* Exercise
If a line in the records below contains the word "trigonal", copy it out.

Saved data entries
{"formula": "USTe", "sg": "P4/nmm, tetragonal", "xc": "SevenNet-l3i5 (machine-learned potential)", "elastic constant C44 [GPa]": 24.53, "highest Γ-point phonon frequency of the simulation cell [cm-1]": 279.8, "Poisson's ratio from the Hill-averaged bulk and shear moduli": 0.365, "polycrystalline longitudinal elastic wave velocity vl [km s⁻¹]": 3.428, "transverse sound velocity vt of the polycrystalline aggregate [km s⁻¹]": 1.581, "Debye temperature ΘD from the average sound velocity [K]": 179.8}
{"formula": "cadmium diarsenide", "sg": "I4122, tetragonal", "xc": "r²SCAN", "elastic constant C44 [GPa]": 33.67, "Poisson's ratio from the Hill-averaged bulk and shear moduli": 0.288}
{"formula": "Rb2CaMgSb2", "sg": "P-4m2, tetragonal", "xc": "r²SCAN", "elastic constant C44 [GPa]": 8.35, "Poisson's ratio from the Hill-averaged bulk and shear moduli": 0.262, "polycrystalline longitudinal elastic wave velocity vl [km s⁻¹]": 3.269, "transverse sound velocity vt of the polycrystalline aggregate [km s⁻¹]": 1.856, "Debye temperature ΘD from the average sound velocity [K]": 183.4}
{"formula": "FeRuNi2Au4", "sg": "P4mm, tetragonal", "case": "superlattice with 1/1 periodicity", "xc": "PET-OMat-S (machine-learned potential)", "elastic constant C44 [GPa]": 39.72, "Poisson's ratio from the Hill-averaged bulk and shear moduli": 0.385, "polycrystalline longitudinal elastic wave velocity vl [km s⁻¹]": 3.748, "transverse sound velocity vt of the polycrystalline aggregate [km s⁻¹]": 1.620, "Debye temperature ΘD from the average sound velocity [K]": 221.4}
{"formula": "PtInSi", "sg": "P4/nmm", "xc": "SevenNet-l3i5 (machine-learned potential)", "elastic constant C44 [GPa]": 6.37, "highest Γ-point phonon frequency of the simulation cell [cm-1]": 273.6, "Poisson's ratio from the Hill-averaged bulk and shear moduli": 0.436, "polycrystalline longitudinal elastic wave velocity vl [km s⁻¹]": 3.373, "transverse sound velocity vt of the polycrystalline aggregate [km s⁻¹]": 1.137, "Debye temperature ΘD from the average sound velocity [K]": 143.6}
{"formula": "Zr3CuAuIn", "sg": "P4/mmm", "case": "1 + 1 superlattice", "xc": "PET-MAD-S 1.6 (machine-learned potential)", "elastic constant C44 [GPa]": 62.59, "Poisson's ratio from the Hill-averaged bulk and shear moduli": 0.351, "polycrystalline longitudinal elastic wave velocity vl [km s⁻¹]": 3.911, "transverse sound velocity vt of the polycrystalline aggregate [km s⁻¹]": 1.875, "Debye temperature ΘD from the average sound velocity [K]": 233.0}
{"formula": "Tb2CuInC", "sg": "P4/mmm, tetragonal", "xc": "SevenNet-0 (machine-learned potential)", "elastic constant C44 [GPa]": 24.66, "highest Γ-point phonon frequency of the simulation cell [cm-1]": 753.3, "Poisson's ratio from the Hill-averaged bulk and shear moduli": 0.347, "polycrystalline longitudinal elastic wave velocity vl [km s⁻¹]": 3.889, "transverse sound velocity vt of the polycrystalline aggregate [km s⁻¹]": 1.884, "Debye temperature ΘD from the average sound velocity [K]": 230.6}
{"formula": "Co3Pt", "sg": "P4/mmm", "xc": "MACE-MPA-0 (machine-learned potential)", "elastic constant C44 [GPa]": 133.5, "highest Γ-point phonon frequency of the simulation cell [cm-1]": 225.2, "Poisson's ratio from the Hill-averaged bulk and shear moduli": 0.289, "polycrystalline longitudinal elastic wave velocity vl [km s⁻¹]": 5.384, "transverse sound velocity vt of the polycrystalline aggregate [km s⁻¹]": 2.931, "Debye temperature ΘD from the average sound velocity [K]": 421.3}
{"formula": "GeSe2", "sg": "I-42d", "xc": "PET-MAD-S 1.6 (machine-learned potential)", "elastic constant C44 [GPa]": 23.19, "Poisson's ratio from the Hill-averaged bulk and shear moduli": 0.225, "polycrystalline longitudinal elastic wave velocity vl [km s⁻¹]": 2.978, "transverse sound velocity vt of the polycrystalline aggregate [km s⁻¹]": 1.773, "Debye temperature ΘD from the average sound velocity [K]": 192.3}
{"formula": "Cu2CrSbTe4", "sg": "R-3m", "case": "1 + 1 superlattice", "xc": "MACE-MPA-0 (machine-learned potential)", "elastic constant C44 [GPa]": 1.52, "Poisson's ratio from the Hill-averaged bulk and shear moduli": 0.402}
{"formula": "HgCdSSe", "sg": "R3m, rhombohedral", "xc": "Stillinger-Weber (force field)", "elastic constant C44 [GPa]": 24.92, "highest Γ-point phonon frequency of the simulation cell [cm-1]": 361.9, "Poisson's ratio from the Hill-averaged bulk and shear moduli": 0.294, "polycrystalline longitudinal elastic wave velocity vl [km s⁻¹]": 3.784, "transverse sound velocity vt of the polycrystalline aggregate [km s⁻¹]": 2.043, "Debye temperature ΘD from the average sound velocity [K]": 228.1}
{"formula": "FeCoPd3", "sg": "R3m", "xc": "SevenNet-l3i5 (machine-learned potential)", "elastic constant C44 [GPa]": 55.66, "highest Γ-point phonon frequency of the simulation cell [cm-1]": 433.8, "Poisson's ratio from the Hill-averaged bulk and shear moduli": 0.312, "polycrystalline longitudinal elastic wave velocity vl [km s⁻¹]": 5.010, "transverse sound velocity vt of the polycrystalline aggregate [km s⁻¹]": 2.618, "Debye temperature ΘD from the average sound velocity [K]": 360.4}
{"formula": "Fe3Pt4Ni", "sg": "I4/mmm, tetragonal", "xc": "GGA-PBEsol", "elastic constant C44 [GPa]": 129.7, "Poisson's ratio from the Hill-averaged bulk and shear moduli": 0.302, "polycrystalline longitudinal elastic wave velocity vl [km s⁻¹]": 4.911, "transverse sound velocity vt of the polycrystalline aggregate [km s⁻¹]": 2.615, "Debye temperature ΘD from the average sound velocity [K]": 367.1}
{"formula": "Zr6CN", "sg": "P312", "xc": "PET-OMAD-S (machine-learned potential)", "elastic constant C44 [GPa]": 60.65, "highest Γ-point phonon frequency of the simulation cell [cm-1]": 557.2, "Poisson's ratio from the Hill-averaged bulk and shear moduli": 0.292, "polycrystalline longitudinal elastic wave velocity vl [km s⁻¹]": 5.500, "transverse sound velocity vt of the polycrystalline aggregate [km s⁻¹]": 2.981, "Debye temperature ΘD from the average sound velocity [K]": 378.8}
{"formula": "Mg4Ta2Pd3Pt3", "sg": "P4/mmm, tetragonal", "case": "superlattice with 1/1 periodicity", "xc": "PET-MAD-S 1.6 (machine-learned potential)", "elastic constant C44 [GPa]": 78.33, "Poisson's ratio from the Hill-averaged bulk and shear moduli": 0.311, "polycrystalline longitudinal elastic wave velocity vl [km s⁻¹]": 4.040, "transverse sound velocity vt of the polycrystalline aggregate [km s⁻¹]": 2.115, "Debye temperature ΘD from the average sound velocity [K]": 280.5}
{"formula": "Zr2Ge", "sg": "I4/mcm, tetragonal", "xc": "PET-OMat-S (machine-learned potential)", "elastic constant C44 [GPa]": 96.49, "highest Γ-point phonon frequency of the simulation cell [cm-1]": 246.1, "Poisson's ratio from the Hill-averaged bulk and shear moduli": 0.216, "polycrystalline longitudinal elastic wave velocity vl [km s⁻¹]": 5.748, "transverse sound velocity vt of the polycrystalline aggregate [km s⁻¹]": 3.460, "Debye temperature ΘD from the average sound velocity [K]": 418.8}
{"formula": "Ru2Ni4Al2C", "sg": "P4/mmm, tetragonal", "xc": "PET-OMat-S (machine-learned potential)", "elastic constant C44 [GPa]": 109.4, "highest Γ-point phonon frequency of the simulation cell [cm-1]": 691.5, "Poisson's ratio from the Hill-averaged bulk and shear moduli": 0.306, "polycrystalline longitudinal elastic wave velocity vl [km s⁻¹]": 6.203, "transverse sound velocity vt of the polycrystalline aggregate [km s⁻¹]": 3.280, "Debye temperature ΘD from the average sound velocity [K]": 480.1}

==

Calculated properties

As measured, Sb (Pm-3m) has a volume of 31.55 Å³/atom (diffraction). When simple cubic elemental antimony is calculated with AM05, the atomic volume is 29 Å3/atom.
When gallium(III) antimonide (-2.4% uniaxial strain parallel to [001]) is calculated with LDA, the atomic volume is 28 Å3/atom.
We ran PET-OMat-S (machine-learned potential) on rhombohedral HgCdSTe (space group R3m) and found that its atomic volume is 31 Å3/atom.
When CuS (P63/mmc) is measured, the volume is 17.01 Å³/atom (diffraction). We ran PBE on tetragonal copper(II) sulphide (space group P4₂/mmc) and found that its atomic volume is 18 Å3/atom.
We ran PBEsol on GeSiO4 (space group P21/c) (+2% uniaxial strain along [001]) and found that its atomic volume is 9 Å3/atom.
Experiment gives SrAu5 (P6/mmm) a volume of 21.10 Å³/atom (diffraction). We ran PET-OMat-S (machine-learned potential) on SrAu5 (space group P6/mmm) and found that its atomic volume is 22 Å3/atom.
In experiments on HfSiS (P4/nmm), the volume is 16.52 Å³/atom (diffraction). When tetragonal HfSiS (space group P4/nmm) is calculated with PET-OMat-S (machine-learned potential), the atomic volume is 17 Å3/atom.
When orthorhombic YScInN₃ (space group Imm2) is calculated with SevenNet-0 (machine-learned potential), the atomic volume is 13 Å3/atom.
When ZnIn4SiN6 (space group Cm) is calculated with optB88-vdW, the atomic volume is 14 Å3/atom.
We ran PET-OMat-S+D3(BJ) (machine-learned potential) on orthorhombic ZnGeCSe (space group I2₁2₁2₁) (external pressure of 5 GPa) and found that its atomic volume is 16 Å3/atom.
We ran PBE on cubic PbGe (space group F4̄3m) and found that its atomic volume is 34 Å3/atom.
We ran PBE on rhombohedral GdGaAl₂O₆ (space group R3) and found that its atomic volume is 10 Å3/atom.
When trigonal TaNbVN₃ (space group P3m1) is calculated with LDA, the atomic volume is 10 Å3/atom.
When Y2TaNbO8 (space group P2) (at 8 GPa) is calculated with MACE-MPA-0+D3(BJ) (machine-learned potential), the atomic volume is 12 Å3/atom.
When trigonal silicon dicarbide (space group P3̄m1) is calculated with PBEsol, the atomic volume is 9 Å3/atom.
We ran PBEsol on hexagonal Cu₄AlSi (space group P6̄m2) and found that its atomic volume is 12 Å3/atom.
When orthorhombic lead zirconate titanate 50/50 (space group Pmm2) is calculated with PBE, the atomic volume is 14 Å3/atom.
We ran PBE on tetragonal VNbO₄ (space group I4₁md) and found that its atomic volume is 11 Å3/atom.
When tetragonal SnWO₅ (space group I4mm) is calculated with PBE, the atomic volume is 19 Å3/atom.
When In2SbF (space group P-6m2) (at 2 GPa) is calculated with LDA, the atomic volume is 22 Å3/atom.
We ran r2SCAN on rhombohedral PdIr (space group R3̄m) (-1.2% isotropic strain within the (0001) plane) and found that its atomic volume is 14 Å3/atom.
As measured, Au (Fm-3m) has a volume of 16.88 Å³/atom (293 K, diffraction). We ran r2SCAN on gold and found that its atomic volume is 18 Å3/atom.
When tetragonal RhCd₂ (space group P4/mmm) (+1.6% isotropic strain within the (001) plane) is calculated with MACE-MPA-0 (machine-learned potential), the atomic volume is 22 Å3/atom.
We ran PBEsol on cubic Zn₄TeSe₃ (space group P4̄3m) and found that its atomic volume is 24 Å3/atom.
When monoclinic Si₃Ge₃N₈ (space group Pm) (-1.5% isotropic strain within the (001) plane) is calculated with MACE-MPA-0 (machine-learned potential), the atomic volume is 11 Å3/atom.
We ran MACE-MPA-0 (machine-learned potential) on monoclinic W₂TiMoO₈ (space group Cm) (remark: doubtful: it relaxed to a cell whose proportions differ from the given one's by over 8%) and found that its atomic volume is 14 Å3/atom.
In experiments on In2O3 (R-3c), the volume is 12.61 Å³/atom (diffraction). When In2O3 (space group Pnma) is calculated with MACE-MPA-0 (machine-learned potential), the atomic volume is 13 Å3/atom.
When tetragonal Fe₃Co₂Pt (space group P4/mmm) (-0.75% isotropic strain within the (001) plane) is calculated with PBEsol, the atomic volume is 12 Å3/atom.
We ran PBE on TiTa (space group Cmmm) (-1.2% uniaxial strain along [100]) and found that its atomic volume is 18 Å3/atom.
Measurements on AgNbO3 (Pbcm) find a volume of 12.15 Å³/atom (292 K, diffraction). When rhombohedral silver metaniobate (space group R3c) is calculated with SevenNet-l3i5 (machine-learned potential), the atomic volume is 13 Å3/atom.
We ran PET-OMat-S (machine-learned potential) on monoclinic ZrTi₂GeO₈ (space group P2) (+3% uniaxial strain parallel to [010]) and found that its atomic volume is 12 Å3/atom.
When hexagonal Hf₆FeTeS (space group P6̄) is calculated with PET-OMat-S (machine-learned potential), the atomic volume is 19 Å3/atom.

* * *

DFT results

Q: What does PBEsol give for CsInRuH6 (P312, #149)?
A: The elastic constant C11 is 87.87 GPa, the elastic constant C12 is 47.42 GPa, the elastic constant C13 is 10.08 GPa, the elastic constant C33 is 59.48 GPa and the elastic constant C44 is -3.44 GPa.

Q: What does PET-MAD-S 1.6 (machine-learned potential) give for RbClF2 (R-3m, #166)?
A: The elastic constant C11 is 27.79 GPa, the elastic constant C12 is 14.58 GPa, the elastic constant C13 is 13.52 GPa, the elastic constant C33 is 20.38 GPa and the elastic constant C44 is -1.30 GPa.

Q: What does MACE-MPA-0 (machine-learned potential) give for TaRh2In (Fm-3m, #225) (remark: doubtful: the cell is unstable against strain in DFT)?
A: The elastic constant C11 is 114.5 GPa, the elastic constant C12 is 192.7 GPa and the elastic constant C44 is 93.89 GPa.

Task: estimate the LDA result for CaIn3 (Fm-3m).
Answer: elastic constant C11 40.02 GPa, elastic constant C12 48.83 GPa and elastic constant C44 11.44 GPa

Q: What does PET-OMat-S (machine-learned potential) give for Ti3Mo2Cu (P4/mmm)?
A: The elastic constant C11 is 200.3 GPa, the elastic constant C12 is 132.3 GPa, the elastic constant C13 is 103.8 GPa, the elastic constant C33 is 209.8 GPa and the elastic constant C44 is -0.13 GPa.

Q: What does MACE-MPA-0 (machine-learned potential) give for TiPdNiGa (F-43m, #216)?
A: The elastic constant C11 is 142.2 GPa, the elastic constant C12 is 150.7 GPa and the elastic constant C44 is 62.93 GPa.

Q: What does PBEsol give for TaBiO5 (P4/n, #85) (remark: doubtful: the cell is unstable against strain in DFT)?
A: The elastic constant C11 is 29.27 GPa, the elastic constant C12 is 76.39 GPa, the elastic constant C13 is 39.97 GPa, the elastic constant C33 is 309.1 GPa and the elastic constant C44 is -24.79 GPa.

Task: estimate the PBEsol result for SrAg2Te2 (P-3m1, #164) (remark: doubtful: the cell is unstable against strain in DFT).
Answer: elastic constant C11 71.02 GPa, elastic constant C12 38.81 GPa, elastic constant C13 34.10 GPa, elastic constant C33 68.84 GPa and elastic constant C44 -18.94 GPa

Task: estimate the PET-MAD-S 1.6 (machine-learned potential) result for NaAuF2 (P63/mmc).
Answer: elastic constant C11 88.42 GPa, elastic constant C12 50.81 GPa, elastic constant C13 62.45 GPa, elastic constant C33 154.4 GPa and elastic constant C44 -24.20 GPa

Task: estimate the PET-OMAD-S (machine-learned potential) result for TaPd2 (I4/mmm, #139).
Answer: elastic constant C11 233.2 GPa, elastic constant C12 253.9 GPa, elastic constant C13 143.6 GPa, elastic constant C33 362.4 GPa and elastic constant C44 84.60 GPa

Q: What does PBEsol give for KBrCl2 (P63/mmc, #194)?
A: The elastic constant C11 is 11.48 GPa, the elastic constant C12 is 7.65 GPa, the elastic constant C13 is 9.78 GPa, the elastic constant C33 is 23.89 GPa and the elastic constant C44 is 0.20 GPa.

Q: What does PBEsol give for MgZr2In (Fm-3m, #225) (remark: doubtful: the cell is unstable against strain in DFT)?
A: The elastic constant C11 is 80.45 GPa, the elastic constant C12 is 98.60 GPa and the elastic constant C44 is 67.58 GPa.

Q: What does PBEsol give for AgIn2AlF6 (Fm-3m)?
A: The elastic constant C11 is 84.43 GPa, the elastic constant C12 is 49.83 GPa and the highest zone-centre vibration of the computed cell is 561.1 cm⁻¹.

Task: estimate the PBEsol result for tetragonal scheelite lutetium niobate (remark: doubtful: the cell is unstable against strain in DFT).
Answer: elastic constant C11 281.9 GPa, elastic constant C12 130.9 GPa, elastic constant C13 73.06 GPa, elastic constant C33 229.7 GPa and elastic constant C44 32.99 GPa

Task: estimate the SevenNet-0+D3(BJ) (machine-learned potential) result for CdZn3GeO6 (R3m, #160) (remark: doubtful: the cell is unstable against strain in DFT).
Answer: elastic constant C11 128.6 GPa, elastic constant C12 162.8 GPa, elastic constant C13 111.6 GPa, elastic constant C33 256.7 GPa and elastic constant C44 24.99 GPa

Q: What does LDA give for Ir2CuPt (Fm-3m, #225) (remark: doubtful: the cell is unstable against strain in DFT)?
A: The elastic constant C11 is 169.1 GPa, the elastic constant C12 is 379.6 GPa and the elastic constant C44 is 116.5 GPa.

* Response
When trigonal TaNbVN₃ (space group P3m1) is calculated with LDA, the atomic volume is 10 Å3/atom.
When trigonal silicon dicarbide (space group P3̄m1) is calculated with PBEsol, the atomic volume is 9 Å3/atom.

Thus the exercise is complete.